SPIEGEL: European bankers doubt that and most of all, the economic
success story of Grameen Bank. How do you explain their skepticism?

Yunus: They don't want to read anything, understand anything and
would rather believe us to be imposters. But all our balance sheets
are well documented in public, for instance on our Web site, and it
is verified and certified by international auditors. Since it was
foudned, Grameen Bank has disbursed loans totalling $5.8 billion and
the pay-back rate is 98.9 percent. We have not needed subsidies since
1995, and with the exception of 1983, 1991 and 1992, we have
registered profits every year.

SPIEGEL: Why are 97 percent of your loan-takers women?

Yunus: It took months and years to talk the women round, to convince
them that they can handle money just as well as men or even better.
After six years, we reached a man-woman ratio of 50-50. Then we
noticed, that the families and households of female loan-takers
enjoyed far greater benefits. So we changed our policy. Since then,
we have focused entirely on women.

SPIEGEL: Does this mean that women hold the key to fighting poverty
and hunger?

Yunus: We certainly noted that when given the opportunity, women
handle money more efficiently. They have longterm vision, they manage
money more carefully. Men are more callous with money. Their first
reflex is to blow it by getting drunk in a pub, or on prostitutes or
gambling. Women, on the other hand, are endowed with a tremendous
sense of self-sacrifice and try to get the best out of the money, for
their children, but also for their husbands.

SPIEGEL: Isn't it a logical corollary that development policies must
concentrate to a far greater extent on womens rights and gender
equality than they have done up to now?

Yunus: I am not making any political demands, for example, for gender
equality. We've already had a 50-50 ratio. Our way works so much
better. Today, all children of Grameen Bank are in school, many went
further and are in high schools and universities, studying to become
doctors or engineers. That is all because of their mothers. Mothers
always focus on bringing benefits for the children.

SPIEGEL: Development experts and non-government organizations have
been demanding a debt cancellation for the poorest countries. Do you
support that demand?

Yunus: No. And in rejecting the idea, I speak in the name of the
poor. We want to help the poorest of the poor, who cannot pay us in
hard currency. So we need community funds or micro-credits, which
would give the loan-taker the ability and therewith the dignity of
being able to pay back his loans in his own currency, as and when he
can. But one must give the people the feeling that it is their money,
for their needs. If we just If you just forgive debts in a kind of
blanket forgiveness, the money you forgive may be used for anything -
-
for weapons, luxury goods -- except for the poor.

SPIEGEL: The Nobel Prize committee holds poverty to be a far greater
threat to world peace in poverty than fundamentalist terrorism. Is
that right?

Yunus: Yes. The children who study in madrassas, or Koran schools,
are from extremely poor families. Fathers send their sons there to be
fed, looked after and spiritually educated and guided -- all for
free.

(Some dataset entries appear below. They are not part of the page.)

rev-vdW-DF2 predicts that cubic scandium nitride has a top of the phonon spectrum, neglecting LO/TO splitting of 672 cm⁻¹, a zero-point energy of 0.069 eV per atom and a S_vib at 298 K per mole of formula units of 30.9 J/(mol K).
rev-vdW-DF2 predicts that hexagonal zirconium trichloride [P6₃/mcm, No. 193] (remark: has imaginary modes; open d shells are described poorly without a U) has a top of the phonon spectrum, neglecting LO/TO splitting of 341 cm⁻¹, a zero-point energy of 0.031 eV per atom and a S_vib at 298 K per mole of formula units of 143.7 J/(mol K).
rev-vdW-DF2 predicts that monoclinic tungsten tetrachloride [C2/m, No. 12] (remark: has imaginary modes) has a top of the phonon spectrum, neglecting LO/TO splitting of 387 cm⁻¹, a zero-point energy of 0.037 eV per atom and a S_vib at 298 K per mole of formula units of 156.9 J/(mol K).
rev-vdW-DF2 predicts that CrB-type ZrAl [Cmcm] has a top of the phonon spectrum, neglecting LO/TO splitting of 381 cm⁻¹, a zero-point energy of 0.038 eV per atom and a S_vib at 298 K per mole of formula units of 58.4 J/(mol K).
rev-vdW-DF2 gives B27-titanium monoboride a top of the phonon spectrum, neglecting LO/TO splitting of 766 cm⁻¹, a zero-point energy of 0.078 eV per atom and a S_vib at 298 K per mole of formula units of 27.6 J/(mol K).
rev-vdW-DF2 gives monoclinic tantalum pentafluoride [C2/m, No. 12] (remark: has imaginary modes) a top of the phonon spectrum, neglecting LO/TO splitting of 736 cm⁻¹, a zero-point energy of 0.054 eV per atom and a S_vib at 298 K per mole of formula units of 166.6 J/(mol K).
rev-vdW-DF2 gives orthorhombic Pd₂N [Pnnm, No. 58] (remark: has imaginary modes) a top of the phonon spectrum, neglecting LO/TO splitting of 552 cm⁻¹, a zero-point energy of 0.031 eV per atom and a S_vib at 298 K per mole of formula units of 114.1 J/(mol K).
rev-vdW-DF2 predicts that pyrite-type platinum diphosphide [Pa3̄, No. 205] has a top of the phonon spectrum, neglecting LO/TO splitting of 501 cm⁻¹, a zero-point energy of 0.054 eV per atom and a S_vib at 298 K per mole of formula units of 65.3 J/(mol K).
rev-vdW-DF2 predicts that Pt3O4 [Pm-3n] (remark: open d shells are described poorly without a U) has a top of the phonon spectrum, neglecting LO/TO splitting of 656 cm⁻¹, a zero-point energy of 0.063 eV per atom and a S_vib at 298 K per mole of formula units of 168.3 J/(mol K).
rev-vdW-DF2 predicts that β-brass (CuZn) (remark: has imaginary modes) has a top of the phonon spectrum, neglecting LO/TO splitting of 222 cm⁻¹, a zero-point energy of 0.026 eV per atom and a S_vib at 298 K per mole of formula units of 76.6 J/(mol K).
rev-vdW-DF2 gives orthorhombic Pt₅Al₃ [Pbam, No. 55] a top of the phonon spectrum, neglecting LO/TO splitting of 356 cm⁻¹, a zero-point energy of 0.030 eV per atom and a S_vib at 298 K per mole of formula units of 290.2 J/(mol K).
rev-vdW-DF2 predicts that hcp scandium has a top of the phonon spectrum, neglecting LO/TO splitting of 231 cm⁻¹, a zero-point energy of 0.029 eV per atom and a S_vib at 298 K per mole of formula units of 33.5 J/(mol K).
rev-vdW-DF2 predicts that Cu2Al3 [P-3m1] has a top of the phonon spectrum, neglecting LO/TO splitting of 350 cm⁻¹, a zero-point energy of 0.038 eV per atom and a S_vib at 298 K per mole of formula units of 146.4 J/(mol K).
rev-vdW-DF2 gives rhombohedral boron subphosphide [R3̄m, No. 166] a top of the phonon spectrum, neglecting LO/TO splitting of 1051 cm⁻¹, a zero-point energy of 0.125 eV per atom and a S_vib at 298 K per mole of formula units of 45.5 J/(mol K).
rev-vdW-DF2 predicts that trigonal V₆C₅ [P3₁12, No. 151] has a top of the phonon spectrum, neglecting LO/TO splitting of 807 cm⁻¹, a zero-point energy of 0.084 eV per atom and a S_vib at 298 K per mole of formula units of 144.5 J/(mol K).
rev-vdW-DF2 predicts that hcp zinc has a top of the phonon spectrum, neglecting LO/TO splitting of 212 cm⁻¹, a zero-point energy of 0.021 eV per atom and a S_vib at 298 K per mole of formula units of 42.9 J/(mol K).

By giving one or two of their sons up to the faith, many poor
parents feel almost as though a place were reserved for them in
Heaven. This is how religious fanaticism is cultivated amidst the
poor. This problem cannot be solved through military means, but only
through global justice and equality.

SPIEGEL: Your countrymen have great expectations from their Nobel
Peace Prize laureate and see you as the beacon of hope in the
forthcoming elections. Are they right to do so?

Yunus: For several years now, we have been No. 1 on the list of the
most-corrupt nations of the world. Elections are slated in early 2007
and we have a golden opportunity to reverse this statistic. It is for
that reason that I am conducting a campaign against corruption. My
aim is to ensure clean candidates, a clean government and clean
politics. I would like to ensure that thieves have no more chances.